Both kayaks have different designs and usage. Depending on your requirements, you can choose the right option for you. In this article, we will discuss their advantages and disadvantages.

Sit-On-Top Kayak

Sit-on-top kayaks come with an open cockpit and a higher center of gravity. They have far more space as compared to sit-in kayaks. Let’s talk about their positive and negative sides.

Pros of Sit-On-Top Kayak

The open cockpit is the best part of a sit-on-top kayak as the paddler feels comfortable. You don’t feel confined, especially in case of overturning. If a capsize happens, you can easily climb back on the kayak.

Due to the higher center of gravity, sit-on-top kayaks are wider and offer excellent initial stability. Thanks to the completely enclosed design of their hulls, these sit-on-top kayaks are almost unsinkable.

Sit-on-top kayaks come with scupper holes that allow the water to drain out of the cockpit. It is extremely important in case of accidental capsize. These kayaks are a brilliant option for playing. You don’t need to carry a pump if you are using a sit-on-top kayak.

Thanks to the open “tank well,” you have a lot of space to take big items. You can even take a cooler to keep your fish fresh.

Cons of Sit-On-Top Kayak

Generally, sit-on-top kayaks are slower than sit-in kayaks because of their wider beam. They require more effort to move forward. They are suited for fishing and short-range excursions.

In terms of secondary stability, the sit-on-top kayak offers poor performance. Due to the higher center of gravity and wide beam, you don’t get good stability while paddling in rough seas or turning.

The open cockpit comes with a downside as well. Unfortunately, you can’t place your knees against the underside of the deck, which results in less paddle control and poor maneuverability.

Due to the wide beam, you are forced to use a longer paddle. Due to the long paddle, the movement arm is longer as well. It results in requiring more effort to move the kayak.

Because of the open cockpit, you are exposed to external elements, including sun rays, waves, etc. These kayaks are more affected by the wind as compared to sit-in-top kayaks.

Due to self-draining holes, there is always some water in the bilge.

Sit-In Kayak

Now, you have an idea about sit-on-top kayaks. It is the time to talk about sit-in kayaks. As the name suggests, they have an enclosed cockpit and lower center of gravity. Let’s see the highlights.

Pros of Sit-In Kayaks

As compared to sit-on-top kayaks, these kayaks have a lower center of gravity. This is the biggest advantage of a sit-in kayak as it allows excellent secondary stability. You can easily lean the kayak on its side, resulting in better turning and paddling in rough seas.

Sit-in kayaks are narrower than sit-on-top kayaks. The narrow design offers fast speed and requires less effort to move forward. These kayaks are perfect for an expedition and long-range paddling.

Thanks to the enclosed cockpit, you can place your knees against the underside of the deck, allowing more control and better maneuverability.

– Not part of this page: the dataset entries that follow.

Relaxed structures from a DFT study of these cases:
- Ir in place of one Sc atom 0.2 Å below the Al/Sc-terminated Al3Sc(111) surface
- Ir in place of one Sc atom 2.6 Å below the Al/Sc-terminated Al3Sc(111) surface
- Ir in place of one Sc atom 4.9 Å below the Al/Sc-terminated Al3Sc(111) surface

They can include metastable forms, forms that only their symmetry keeps from distorting, and reference structures, such as a clean host or a free molecule. Many lattices were held, and may come from another functional. Learned potentials proposed many of the starting structures, and made any amorphous part.

A slab (54 Al, 1 Ir and 17 Sc atoms), relaxed in rev-vdW-DF2 with the first 24 atoms held:
72
Lattice="10.0212 0 0 -5.0106 8.6786 0 0 0 25.3" pbc="T T F"
Sc 3.34 0 5.5
Al 8.351 0 5.5
Al 0.835 1.446 5.5
Al 5.846 1.446 5.5
Sc -1.67 2.893 5.5
Al 3.34 2.893 5.5
Al 0.835 4.339 5.5
Al 5.846 4.339 5.5
Al -1.67 5.786 5.5
Sc 3.34 5.786 5.5
Al -4.176 7.232 5.5
Al 0.835 7.232 5.5
Al 1.67 0 7.862
Sc 6.681 0 7.862
Al -0.835 1.446 7.862
Al 4.176 1.446 7.862
Sc 1.67 2.893 7.862
Al 6.681 2.893 7.862
Al -0.835 4.339 7.862
Al 4.175 4.339 7.862
Sc -3.34 5.786 7.862
Al 1.67 5.786 7.862
Al -0.835 7.232 7.862
Al 4.175 7.232 7.862
Sc 0.003 0.005 10.24
Al 5.02 0.004 10.239
Al 2.504 1.456 10.239
Al 7.522 1.454 10.235
Al 0.007 2.896 10.243
Sc 5.013 2.897 10.243
Al -2.503 4.342 10.236
Al 2.509 4.348 10.235
Sc 0.003 5.791 10.24
Al 5.011 5.79 10.235
Al -2.504 7.234 10.23
Al 2.505 7.239 10.243
Al 8.35 0.004 12.602
Al 0.831 1.447 12.606
Al 5.85 1.449 12.601
Sc -1.67 2.9 12.627
Al 3.34 2.898 12.604
Al 0.84 4.341 12.603
Al 5.843 4.335 12.615
Al -1.668 5.787 12.596
Sc 3.347 5.789 12.629
Al -4.176 7.235 12.596
Al 0.838 7.229 12.606
Sc -1.671 8.677 12.606
Al 4.15 1.404 14.92
Sc -3.319 5.824 14.915
Al 1.699 0.014 15.01
Al 9.154 1.49 15.017
Sc 1.649 2.896 14.958
Al 6.688 2.912 14.998
Al -0.851 4.338 15.018
Al 4.188 4.354 15.008
Al 1.724 5.78 15.019
Al 4.179 7.219 15.018
Al -0.837 7.263 15.009
Sc 1.682 8.662 14.957
Ir 4.924 2.708 16.872
Sc 0.004 0.055 17.291
Sc 0.039 5.818 17.292
Al 5 0.06 17.445
Al 2.563 1.471 17.443
Al -2.52 4.384 17.404
Al 5.049 5.804 17.402
Al 7.451 1.529 17.465
Al -0.041 2.932 17.498
Al 2.607 4.327 17.465
Al 2.555 7.219 17.496
Al -2.479 7.283 17.549

A slab (54 Al, 1 Ir and 17 Sc atoms), relaxed in rev-vdW-DF2 with the first 24 atoms held:
72
Lattice="10.0212 0 0 -5.0106 8.6786 0 0 0 25.3" pbc="T T F"
Sc 3.34 0 5.5
Al 8.351 0 5.5
Al 0.835 1.446 5.5
Al 5.846 1.446 5.5
Sc -1.67 2.893 5.5
Al 3.34 2.893 5.5
Al 0.835 4.339 5.5
Al 5.846 4.339 5.5
Al -1.67 5.786 5.5
Sc 3.34 5.786 5.5
Al -4.176 7.232 5.5
Al 0.835 7.232 5.5
Al 1.67 0 7.862
Sc 6.681 0 7.862
Al -0.835 1.446 7.862
Al 4.176 1.446 7.862
Sc 1.67 2.893 7.862
Al 6.681 2.893 7.862
Al -0.835 4.339 7.862
Al 4.175 4.339 7.862
Sc -3.34 5.786 7.862
Al 1.67 5.786 7.862
Al -0.835 7.232 7.862
Al 4.175 7.232 7.862
Sc 0 0.004 10.237
Al 5.018 0.006 10.237
Al 7.511 1.448 10.236
Al 2.507 1.456 10.236
Al 0.007 2.892 10.234
Sc 5.016 2.902 10.249
Al 2.509 4.336 10.236
Sc 0.002 5.788 10.237
Al -2.504 7.235 10.237
Al 2.501 7.238 10.233
Al 7.506 4.351 10.253
Al 5.026 5.783 10.252
Sc 3.353 0.022 12.6
Al 0.83 1.43 12.613
Al 5.839 1.471 12.632
Al 3.366 2.9 12.631
Sc 8.364 2.86 12.604
Al 0.819 4.344 12.62
Al -1.66 5.775 12.577
Sc 3.307 5.78 12.604
Al 0.823 7.219 12.613
Al 5.829 7.238 12.573
Al 3.352 8.666 12.619
Al 5.864 4.37 12.661
Ir -3.211 6.027 14.575
Sc 1.654 2.87 14.934
Sc 1.66 8.652 14.934
Al 4.132 1.369 15.018
Al 9.153 1.465 15.01
Al 6.672 2.962 15.001
Al -0.928 4.359 15.007
Al 4.243 4.365 15.001
Al 1.705 5.765 15.01
Al -0.877 7.194 14.997
Al 4.24 7.163 15.007
Al -3.351 8.626 14.997
Sc 9.984 0.025 17.325
Sc 4.971 2.821 17.324
Sc 0.042 5.765 17.325
Al -2.563 7.129 17.29
Al 2.499 1.391 17.432
Al -0.032 2.892 17.439
Al 7.469 4.367 17.351
Al 5.062 5.758 17.35
Al 2.523 7.202 17.439
Al -0.044 8.644 17.432
Al 7.494 1.443 17.451
Al 2.516 4.318 17.45

A slab (54 Al, 1 Ir and 17 Sc atoms), relaxed in rev-vdW-DF2 with the first 24 atoms held:
72
Lattice="10.0212 0 0 -5.0106 8.6786 0 0 0 25.3" pbc="T T F"
Sc 3.34 0 5.5
Al 8.351 0 5.5
Al 0.835 1.446 5.5
Al 5.846 1.446 5.5
Sc -1.67 2.893 5.5
Al 3.34 2.893 5.5
Al 0.835 4.339 5.5
Al 5.846 4.339 5.5
Al -1.67 5.786 5.5
Sc 3.34 5.786 5.5
Al -4.176 7.232 5.5
Al 0.835 7.232 5.5
Al 1.67 0 7.862
Sc 6.681 0 7.862
Al -0.835 1.446 7.862
Al 4.176 1.446 7.862
Sc 1.67 2.893 7.862
Al 6.681 2.893 7.862
Al -0.835 4.339 7.862
Al 4.175 4.339 7.862
Sc -3.34 5.786 7.862
Al 1.67 5.786 7.862
Al -0.835 7.232 7.862
Al 4.175 7.232 7.862
Al 5.02 0 10.236
Al 7.521 1.442 10.23
Al 2.501 1.455 10.236
Al 0.006 2.897 10.236
Sc 5.008 2.887 10.229
Al -2.512 4.349 10.239
Al 2.499 4.342 10.229
Sc -0.006 5.791 10.247
Al 5.022 5.785 10.239
Al 2.505 7.24 10.236
Sc -5.003 8.676 10.247
Al -2.507 7.23 10.259
Al 5.821 4.296 12.526
Sc 3.367 0.047 12.591
Al 0.835 1.438 12.631
Al 5.854 1.455 12.611
Sc -1.657 2.88 12.607
Al 3.344 2.905 12.612
Al 0.81 4.37 12.618
Al -1.702 5.811 12.641
Sc 3.323 5.791 12.607
Al -4.138 7.218 12.641
Al 0.826 7.227 12.632
Al 3.382 8.67 12.62
Ir 6.53 5.522 14.569
Sc 6.719 0.029 14.937
Sc 1.675 2.942 14.937
Al 4.166 1.433 15.014
Al -0.843 1.53 15.015
Al 6.692 2.936 14.996
Al -0.93 4.432 15.006
Al 4.206 4.373 14.999
Al 1.746 5.821 15.016
Al -0.884 7.247 15.004
Al 4.305 7.196 15.01
Al -3.306 8.647 15.004
Sc -0.003 0.085 17.323
Sc 5 2.875 17.328
Al -2.54 4.436 17.326
Sc 0.073 5.827 17.323
Al 5.107 5.804 17.334
Al -2.513 7.222 17.323
Al 5.029 0.017 17.44
Al 2.51 1.471 17.439
Al -0.017 2.948 17.421
Al 2.56 7.245 17.422
Al 7.53 1.514 17.466
Al 2.557 4.384 17.469

A slab (54 Al, 1 Ir and 17 Sc atoms), relaxed in rev-vdW-DF2 with the first 24 atoms held:
72
Lattice="10.0212 0 0 -5.0106 8.6786 0 0 0 25.3" pbc="T T F"
Sc 3.34 0 5.5
Al 8.351 0 5.5
Al 0.835 1.446 5.5
Al 5.846 1.446 5.5
Sc -1.67 2.893 5.5
Al 3.34 2.893 5.5
Al 0.835 4.339 5.5
Al 5.846 4.339 5.5
Al -1.67 5.786 5.5
Sc 3.34 5.786 5.5
Al -4.176 7.232 5.5
Al 0.835 7.232 5.5
Al 1.67 0 7.862
Sc 6.681 0 7.862
Al -0.835 1.446 7.862
Al 4.176 1.446 7.862
Sc 1.67 2.893 7.862
Al 6.681 2.893 7.862
Al -0.835 4.339 7.862
Al 4.175 4.339 7.862
Sc -3.34 5.786 7.862
Al 1.67 5.786 7.862
Al -0.835 7.232 7.862
Al 4.175 7.232 7.862
Sc 9.996 -0.001 10.21
Al 0.019 2.886 10.25
Sc 5.05 2.94 10.216
Al 2.53 4.305 10.249
Al -2.486 4.376 10.249
Sc 0.038 5.748 10.219
Al 2.533 1.4 10.294
Al 7.51 1.446 10.252
Al 5.03 5.795 10.25
Al 2.497 7.244 10.251
Al -2.481 7.28 10.287
Al 4.946 0.001 10.351
Al 8.399 0.006 12.593
Al 0.938 1.401 12.584
Al 5.914 1.477 12.598
Al 3.373 2.76 12.602
Sc -1.648 2.925 12.604
Al 0.862 4.338 12.606
Al 5.87 4.343 12.607
Sc 3.364 5.765 12.603
Al -1.637 5.936 12.6
Al 0.886 7.222 12.602
Al -4.08 7.284 12.579
Ir 3.9 0.036 13.048
Al 1.81 0.009 14.865
Sc 6.789 0.009 14.932
Al -0.77 1.47 14.954
Sc 1.707 2.927 14.952
Al 6.774 2.901 14.998
Al -0.795 4.331 14.99
Al 4.215 4.36 14.987
Sc -3.307 5.766 14.956
Al 1.762 5.795 14.998
Al -0.764 7.233 15.046
Al 4.236 7.222 14.965
Al 4.252 1.476 15.064
Sc 0.1 0.011 17.217
Sc 5.095 2.91 17.292
Sc 0.084 5.788 17.285
Al 2.607 1.424 17.432
Al 5.062 5.805 17.447
Al 5.093 0.005 17.497
Al 7.617 1.471 17.515
Al 0.049 2.894 17.474
Al -2.415 4.328 17.481
Al 2.594 4.372 17.526
Al 2.608 7.227 17.483
Al -2.396 7.274 17.469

Due to the enclosed cockpit, you are protected from the sun and waves. You can also attach the spray skirt to completely protect yourself from external elements.

The sit-in kayak allows you to use a shorter paddle because of the narrow beam. The shorter movement arm ensures you need to put less effort to move forward.

Gladly, these kayaks are less affected by rough seas and winds. You can continue your adventure without any worries. There are no scupper holes, which means the cockpit remains dry unless the water is splashed into the cockpit.

Cons of Sit-In Kayaks

The biggest disadvantage is that you feel confined in case of capsizing because of the enclosed cockpit. It also becomes difficult to reenter the kayak in case of capsizing.

In heavy seas, sit-in kayaks can be sunk if both the bow and stern are filled with water. Due to narrow beams, they have less initial stability. Moreover, you have to use a hand or foot-operated pump to remove the water as there are no holes. These kayaks have far less space as compared to sit-on-top kayaks. Due to less space, it is difficult to keep a pump as well.


So should you choose a sit on vs sit in kayak for fishing? Both types of kayaks have some pros and cons. Generally, a sit-on-top design is recommended for beginners and fishermen who need excellent initial stability and more storage. Sit-in kayaks are used by advanced paddlers who need more speed and can compromise on space.

So, which is the right kayak for fishing? Well, you need to establish your requirements, and then you will be able to choose the right option for you.